## Assigned task
Output each line of the material exactly as it stands.

## Provided records
Crystal; System; Method; Remark; Mean length of the stretching bonds [Å]
otherwise H-terminated Si(001)-2×1; band of the antisymmetric Si-H stretch of SiH2 bonded to Ge and Si (one mode per cell) at the reacting site after the step Si2H6(g) → Si2H5* + H* (at the two atoms of one dimer (bare Si and bare Ge)), 2.4 nm² cell; PBEsol; the product may have lower forms; 1.501
low-cristobalite SiO2(101) (NH2 coverage: 4.9 nm⁻²); "band of the symmetric N-H stretch of weakly hydrogen-bonded NH2 bonded to Si (the lower in wavenumber of 2 such; 4 modes per cell) at the reacting site before the step N-H* + HfCl4 → N-HfCl3* + HCl, 1.6 nm² cell"; rev-vdW-DF2; one of several forms of this termination; 1.028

* Sc<sub>3</sub>Mg<sub>4</sub>Al (P4mm, no. 99): r2SCAN density 2.45 g/cm³, energy above competing phases 30 meV/atom, cohesive energy 2.95 eV/atom, states at Fermi level 0.59 per eV per atom
* AuAl<sub>7</sub>W<sub>12</sub>O<sub>48</sub> (P1, no. 1): r2SCAN density 5.31 g/cm³, energy above competing phases 46 meV/atom, cohesive energy 6.27 eV/atom
* pyrite-type GeN<sub>2</sub> (Pa-3, no. 205): r2SCAN+rVV10 density 6.57 g/cm³, energy above competing phases 272 meV/atom, cohesive energy 4.46 eV/atom
* LaGeBO5 (P3121): r2SCAN density 5.16 g/cm³, energy above competing phases 7 meV/atom, cohesive energy 6.26 eV/atom
* V2InC (P63/mmc): PBEsol density 7.32 g/cm³, energy above competing phases -24 meV/atom, states at Fermi level 0.60 per eV per atom
* CdAlBiTe (R3m, no. 160): r2SCAN+rVV10 density 5.98 g/cm³, energy above competing phases 12 meV/atom, cohesive energy 2.78 eV/atom
* ScGe<sub>2</sub> (Cmcm, no. 63): r2SCAN+rVV10 density 5.79 g/cm³, energy above competing phases 5 meV/atom, cohesive energy 4.72 eV/atom, states at Fermi level 0.35 per eV per atom
* CuNiSe<sub>2</sub> (P-1, no. 2): r2SCAN density 6.47 g/cm³, energy above competing phases 33 meV/atom, cohesive energy 3.66 eV/atom, states at Fermi level 0.36 per eV per atom
* Ca<sub>3</sub>Cu<sub>12</sub>PdSn<sub>16</sub>O<sub>48</sub> (Fmm2, no. 42): HSE06 density 6.75 g/cm³, energy above competing phases 49 meV/atom
* Cd<sub>8</sub>Ge<sub>7</sub>SiP<sub>16</sub> (I-4, no. 82), NSP calculation: r2SCANh density 4.52 g/cm³
* CePd5As (R-3): r2SCAN density 10.13 g/cm³, energy above competing phases 15 meV/atom, cohesive energy 4.56 eV/atom, states at Fermi level 0.48 per eV per atom
* Bi<sub>25</sub>O<sub>38</sub> (P1, no. 1): r2SCAN+rVV10 density 9.09 g/cm³, energy above competing phases 36 meV/atom, cohesive energy 4.03 eV/atom
* Y15Pt16AuP16 (Fmm2), no spin: r2SCAN density 9.41 g/cm³, cohesive energy 5.81 eV/atom, states at Fermi level 0.331 per eV per atom
* BaAg<sub>5</sub> (P6/mmm, no. 191): r2SCAN density 8.26 g/cm³, energy above competing phases -10 meV/atom, cohesive energy 2.89 eV/atom, states at Fermi level 0.56 per eV per atom
* Re3B (C2/m), no spin: r2SCAN density 19.18 g/cm³, cohesive energy 7.31 eV/atom, states at Fermi level 0.507 per eV per atom; vs measured: Re3B (orthorhombic, Cmcm): density = 19.36 g/cm³ (theoretical density from lattice)
* Nb20Si12C (P-31m), no spin: r2SCAN density 7.04 g/cm³, cohesive energy 6.52 eV/atom, states at Fermi level 0.422 per eV per atom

DFT results

the Hubbard-I limit (on PBEsol, with multiplets scaled to measurement) gives the Sm-Mg-Rh compound Sm₂MgRh₂ [Immm] a height of the empty 4f level above the Fermi level of 1.20 eV and a valence of the lanthanide in the Hubbard-I limit of 3.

## Answer below
Crystal; System; Method; Remark; Mean length of the stretching bonds [Å]
otherwise H-terminated Si(001)-2×1; band of the antisymmetric Si-H stretch of SiH2 bonded to Ge and Si (one mode per cell) at the reacting site after the step Si2H6(g) → Si2H5* + H* (at the two atoms of one dimer (bare Si and bare Ge)), 2.4 nm² cell; PBEsol; the product may have lower forms; 1.501
low-cristobalite SiO2(101) (NH2 coverage: 4.9 nm⁻²); "band of the symmetric N-H stretch of weakly hydrogen-bonded NH2 bonded to Si (the lower in wavenumber of 2 such; 4 modes per cell) at the reacting site before the step N-H* + HfCl4 → N-HfCl3* + HCl, 1.6 nm² cell"; rev-vdW-DF2; one of several forms of this termination; 1.028

* Sc<sub>3</sub>Mg<sub>4</sub>Al (P4mm, no. 99): r2SCAN density 2.45 g/cm³, energy above competing phases 30 meV/atom, cohesive energy 2.95 eV/atom, states at Fermi level 0.59 per eV per atom
* AuAl<sub>7</sub>W<sub>12</sub>O<sub>48</sub> (P1, no. 1): r2SCAN density 5.31 g/cm³, energy above competing phases 46 meV/atom, cohesive energy 6.27 eV/atom
* pyrite-type GeN<sub>2</sub> (Pa-3, no. 205): r2SCAN+rVV10 density 6.57 g/cm³, energy above competing phases 272 meV/atom, cohesive energy 4.46 eV/atom
* LaGeBO5 (P3121): r2SCAN density 5.16 g/cm³, energy above competing phases 7 meV/atom, cohesive energy 6.26 eV/atom
* V2InC (P63/mmc): PBEsol density 7.32 g/cm³, energy above competing phases -24 meV/atom, states at Fermi level 0.60 per eV per atom
* CdAlBiTe (R3m, no. 160): r2SCAN+rVV10 density 5.98 g/cm³, energy above competing phases 12 meV/atom, cohesive energy 2.78 eV/atom
* ScGe<sub>2</sub> (Cmcm, no. 63): r2SCAN+rVV10 density 5.79 g/cm³, energy above competing phases 5 meV/atom, cohesive energy 4.72 eV/atom, states at Fermi level 0.35 per eV per atom
* CuNiSe<sub>2</sub> (P-1, no. 2): r2SCAN density 6.47 g/cm³, energy above competing phases 33 meV/atom, cohesive energy 3.66 eV/atom, states at Fermi level 0.36 per eV per atom
* Ca<sub>3</sub>Cu<sub>12</sub>PdSn<sub>16</sub>O<sub>48</sub> (Fmm2, no. 42): HSE06 density 6.75 g/cm³, energy above competing phases 49 meV/atom
* Cd<sub>8</sub>Ge<sub>7</sub>SiP<sub>16</sub> (I-4, no. 82), NSP calculation: r2SCANh density 4.52 g/cm³
* CePd5As (R-3): r2SCAN density 10.13 g/cm³, energy above competing phases 15 meV/atom, cohesive energy 4.56 eV/atom, states at Fermi level 0.48 per eV per atom
* Bi<sub>25</sub>O<sub>38</sub> (P1, no. 1): r2SCAN+rVV10 density 9.09 g/cm³, energy above competing phases 36 meV/atom, cohesive energy 4.03 eV/atom
* Y15Pt16AuP16 (Fmm2), no spin: r2SCAN density 9.41 g/cm³, cohesive energy 5.81 eV/atom, states at Fermi level 0.331 per eV per atom
* BaAg<sub>5</sub> (P6/mmm, no. 191): r2SCAN density 8.26 g/cm³, energy above competing phases -10 meV/atom, cohesive energy 2.89 eV/atom, states at Fermi level 0.56 per eV per atom
* Re3B (C2/m), no spin: r2SCAN density 19.18 g/cm³, cohesive energy 7.31 eV/atom, states at Fermi level 0.507 per eV per atom; vs measured: Re3B (orthorhombic, Cmcm): density = 19.36 g/cm³ (theoretical density from lattice)
* Nb20Si12C (P-31m), no spin: r2SCAN density 7.04 g/cm³, cohesive energy 6.52 eV/atom, states at Fermi level 0.422 per eV per atom

DFT results

the Hubbard-I limit (on PBEsol, with multiplets scaled to measurement) gives the Sm-Mg-Rh compound Sm₂MgRh₂ [Immm] a height of the empty 4f level above the Fermi level of 1.20 eV and a valence of the lanthanide in the Hubbard-I limit of 3.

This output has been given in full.